The structure example is given below:
<div>
<div>
<div class="my_class">
<div class="my_class_1"></div>
<div class="my_class_2">text2</div>
<div class="my_class_3">
text3
<div class="my_class_4">text4</div>
<div class="my_class_5">text5</div>
</div>
</div>
<div class="my_class_6"></div>
</div>
<div>
<div class="my_class">
<div class="my_class_1"></div>
<div class="my_class_2">text12</div>
<div class="my_class_3">
text13
<div class="my_class_4">text14</div>
<div class="my_class_5">text15</div>
</div>
</div>
</div>
</div>
This means I want to get this list of results:
- in index 0 => text3 text5
- in index 1 => text13 text15
I currently can only get the my_class nodes, but with the text12 that I want to exclude ; or a list of each string, not concatened.
How I could proceed ?
Thanks in advance for helping.
EDIT : I remove text4 and text14 from my search to be exact in my example
EDIT: Now the question has changed...
XPath 1.0: There is no such thing as "list of strings" data type.

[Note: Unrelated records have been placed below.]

Relaxed structures: YScF6

In YScF6, a fraction x of the Sc atoms was replaced by In. Every composition used one cell of 16 atoms with 2 of these sites, and the atoms and the lattice relaxed.

YScF6 (C2), relaxed in PBEsol:
{"group": "C2", "cell": {"a": 5.937, "b": 5.937, "c": 8.345, "beta": 90.01}, "sites": [["F", "4c", 0, 0.0004, 0.7386], ["F", "4c", 0.2492, 0.7489, 0.9959], ["F", "4c", 0.25, 0.2505, 0.5001], ["Sc", "2b", 0, 0.0005, 0.5], ["Y", "2a", 0, 0.9998, 0]]}

Y2ScInF12 (I-42m), unstable to distortion according to a learned potential, relaxed in r2SCAN:
{"group": "I-42m", "cell": {"a": 5.986, "c": 16.843}, "sites": [["F", "4e", 0, 0, 0.1188], ["F", "4e", 0, 0, 0.3785], ["F", "8i", 0.2461, 0.2461, 0], ["F", "8i", 0.25, 0.25, 0.7493], ["In", "2b", 0, 0, 0.5], ["Sc", "2a", 0, 0, 0], ["Y", "4e", 0, 0, 0.2485]]}

YInF6 (C2), relaxed in PBEsol:
{"group": "C2", "cell": {"a": 6.008, "b": 6.008, "c": 8.455, "beta": 90.0}, "sites": [["F", "4c", 0, 0.9999, 0.7431], ["F", "4c", 0.2498, 0.2504, 0.0002], ["F", "4c", 0.25, 0.7497, 0.5], ["In", "2b", 0, 0.9998, 0.5], ["Y", "2a", 0, 0.0002, 0]]}

YInF6 (started in C2), relaxed in r2SCAN:
{"group": "Amm2", "cell": {"a": 8.469, "b": 6.018, "c": 6.018}, "sites": [["F", "4c", 0.2578, 0, 0], ["F", "4d", 0, 0.2499, 0.7499], ["F", "4e", 0.5, 0.25, 0.2501], ["In", "2b", 0.5, 0, 0.0001], ["Y", "2a", 0, 0, 0]]}

Relaxed crystal structures

VO(PO4) (P42/mbc), relaxed in r2SCAN:
{"group": "P4_2/mbc", "cell": {"a": 9.096, "c": 8.649}, "sites": [["V", "8h", 0.0919, 0.2492, 0], ["P", "4b", 0, 0, 0.25], ["P", "4d", 0, 0.5, 0.25], ["O", "8h", 0.2527, 0.3092, 0], ["O", "16i", 0.0043, 0.6378, 0.149], ["O", "16i", 0.0967, 0.0992, 0.1495]]}

ScVO4 (I41/a), relaxed in r2SCAN:
{"group": "I4_1/a", "origin": 2, "cell": {"a": 4.851, "c": 10.619}, "sites": [["V", "4a", 0, 0.25, 0.125], ["Sc", "4b", 0, 0.25, 0.625], ["O", "16f", 0.1618, -0.0111, 0.2072]]}

Zn3V2O8 (P4332), relaxed in r2SCAN:
{"group": "P4_332", "cell": {"a": 8.322}, "sites": [["Zn", "12d", 0.125, 0.3598, 0.8902], ["V", "8c", -0.0086, -0.0086, -0.0086], ["O", "8c", 0.3815, 0.3815, 0.3815], ["O", "24e", 0.1313, 0.1461, 0.3742]]}

Zn3V2O8 (P21/c), relaxed in r2SCAN:
{"group": "P2_1/n", "cell": {"a": 7.787, "b": 8.522, "c": 5.293, "beta": 99}, "sites": [["Zn", "4e", 0.619, 0.1303, 0.0849], ["Zn", "2d", 0, 0, 0.5], ["V", "4e", 0.1925, 0.1946, 0.0518], ["O", "4e", 0.0407, 0.1182, 0.8277], ["O", "4e", 0.1152, 0.2025, 0.3418], ["O", "4e", 0.2522, 0.3715, 0.9275], ["O", "4e", 0.3705, 0.0721, 0.0891]]}

Zn3V2O8 (P-1), relaxed in r2SCAN:
{"group": "P-1", "cell": {"a": 5.249, "b": 5.274, "c": 6.722, "alpha": 69.66, "beta": 87.69, "gamma": 67.19}, "sites": [["Zn", "1a", 0, 0, 0], ["Zn", "2i", 0.2762, 0.2318, 0.3124], ["V", "2i", 0.3649, 0.3612, 0.7814], ["O", "2i", 0.1198, 0.6982, 0.6633], ["O", "2i", 0.6772, 0.3875, 0.8287], ["O", "2i", 0.2371, 0.1986, 0.0132], ["O", "2i", 0.3997, 0.1657, 0.616]]}
Relaxed crystal structures

HfNb15V15WO80 (Pm), relaxed in r2SCAN:
{"group": "Pm", "cell": {"a": 11.931, "b": 11.134, "c": 13.968, "beta": 90.08}, "sites": [["Hf", "1a", 0.3395, 0, 0.4893], ["W", "1a", 0.5565, 0, 0.6796], ["Nb", "1a", 0.0597, 0, 0.0779], ["Nb", "1a", 0.0463, 0, 0.5799], ["Nb", "1a", 0.5612, 0, 0.1696], ["V", "1a", 0.3467, 0, 0.984], ["V", "1a", 0.8468, 0, 0.2638], ["V", "1a", 0.842, 0, 0.7706], ["O", "1a", 0.2058, 0, 0.0156], ["O", "1a", 0.1812, 0, 0.5127], ["O", "1a", 0.7051, 0, 0.235], ["O", "1a", 0.7003, 0, 0.7404], ["O", "1a", 0.4256, 0, 0.0862], ["O", "1a", 0.4261, 0, 0.6077], ["O", "1a", 0.9235, 0, 0.1602], ["O", "1a", 0.9128, 0, 0.6662], ["Nb", "1b", 0.0553, 0.5, 0.0819], ["Nb", "1b", 0.0605, 0.5, 0.5776], ["Nb", "1b", 0.5591, 0.5, 0.1755], ["Nb", "1b", 0.5598, 0.5, 0.6682], ["V", "1b", 0.346, 0.5, 0.4831], ["V", "1b", 0.3434, 0.5, 0.9871], ["V", "1b", 0.8454, 0.5, 0.2646], ["V", "1b", 0.8461, 0.5, 0.7644], ["O", "1b", 0.2057, 0.5, 0.0214], ["O", "1b", 0.2029, 0.5, 0.5124], ["O", "1b", 0.7047, 0.5, 0.2393], ["O", "1b", 0.7044, 0.5, 0.7336], ["O", "1b", 0.4247, 0.5, 0.0858], ["O", "1b", 0.424, 0.5, 0.5874], ["O", "1b", 0.9166, 0.5, 0.158], ["O", "1b", 0.925, 0.5, 0.6625], ["Nb", "2c", 0.4374, 0.2463, 0.3262], ["Nb", "2c", 0.4386, 0.2564, 0.8306], ["Nb", "2c", 0.9386, 0.2509, 0.4222], ["Nb", "2c", 0.9417, 0.2514, 0.9227], ["V", "2c", 0.1515, 0.2497, 0.2374], ["V", "2c", 0.1532, 0.2489, 0.7352], ["V", "2c", 0.6549, 0.2517, 0.0146], ["V", "2c", 0.6505, 0.2454, 0.516], ["O", "2c", 0.2945, 0.2566, 0.257], ["O", "2c", 0.2965, 0.2446, 0.7617], ["O", "2c", 0.79, 0.2502, 0.4837], ["O", "2c", 0.7966, 0.2521, 0.9858], ["O", "2c", 0.0785, 0.2448, 0.3437], ["O", "2c", 0.0774, 0.2526, 0.8393], ["O", "2c", 0.5742, 0.2461, 0.4133], ["O", "2c", 0.5746, 0.254, 0.9119], ["O", "2c", 0.0017, 0.1257, 0.0003], ["O", "2c", -0.0144, 0.1264, 0.5051], ["O", "2c", 0.0015, 0.3758, 0.0005], ["O", "2c", -0.0026, 0.3753, 0.5004], ["O", "2c", 0.5001, 0.1249, 0.2473], ["O", "2c", 0.5074, 0.1233, 0.754], ["O", "2c", 0.5019, 0.376, 0.2489], ["O", "2c", 0.4979, 0.3753, 0.7497], ["O", "2c", 0.1226, 0.1256, 0.173], ["O", "2c", 0.1167, 0.1254, 0.6737], ["O", "2c", 0.1138, 0.3742, 0.1759], ["O", "2c", 0.1248, 0.3734, 0.6702], ["O", "2c", 0.6251, 0.1261, 0.0776], ["O", "2c", 0.6206, 0.1211, 0.5835], ["O", "2c", 0.6263, 0.3745, 0.0787], ["O", "2c", 0.6207, 0.3716, 0.5797], ["O", "2c", 0.3702, 0.1397, 0.415], ["O", "2c", 0.3766, 0.1239, 0.9194], ["O", "2c", 0.377, 0.3789, 0.418], ["O", "2c", 0.3709, 0.3747, 0.9204], ["O", "2c", 0.877, 0.1245, 0.3275], ["O", "2c", 0.8751, 0.125, 0.8323], ["O", "2c", 0.8782, 0.3753, 0.3274], ["O", "2c", 0.8764, 0.3759, 0.8288]]}

NbVO5 (P212121), no spin, relaxed in r2SCAN:
{"group": "P2_12_12_1", "cell": {"a": 11.884, "b": 5.532, "c": 6.953}, "sites": [["Nb", "4a", 0.0586, 0.2647, 0.4051], ["V", "4a", 0.3458, 0.2328, 0.2194], ["O", "4a", 0.0072, -0.0225, 0.2699], ["O", "4a", 0.2043, 0.2564, 0.2757], ["O", "4a", 0.4231, 0.2455, 0.4272], ["O", "4a", 0.1166, 0.5342, 0.5734], ["O", "4a", 0.1305, 1.0312, 0.6089]]}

You can use this expression to select all the container elements of the text nodes you want:
/div/div/div[#class='my_class']/div[#class='my_class_3']
And then get with the proper DOM method of your host language the string value of every of those selected elements (the concatenation of all descendant text nodes) the descendat text nodes you want and concatenate their string value with the proper relative XPath or DOM method:
text()[1]|div[#class='my_class_5']
XPath 2.0: There is a sequence data type.
/div/div/div[#class='my_class']
/div[#class='my_class_3']
/concat(text()[1],div[#class='my_class_5'])
Could you not just use:
//my_class/my_class_3
And then get the .innerText from that? There might be a bit of spacing cleanup to do but it should contain all the inside text (including that from the class 4 and 5) but without the tags.
Edit: After clairification
concat(/div/div/div[#class=my_class]/div[#class=my_class_3]/text(), ' ', /div/div/div[#class=my_class]/div[#class=my_class_5]/text())
That might work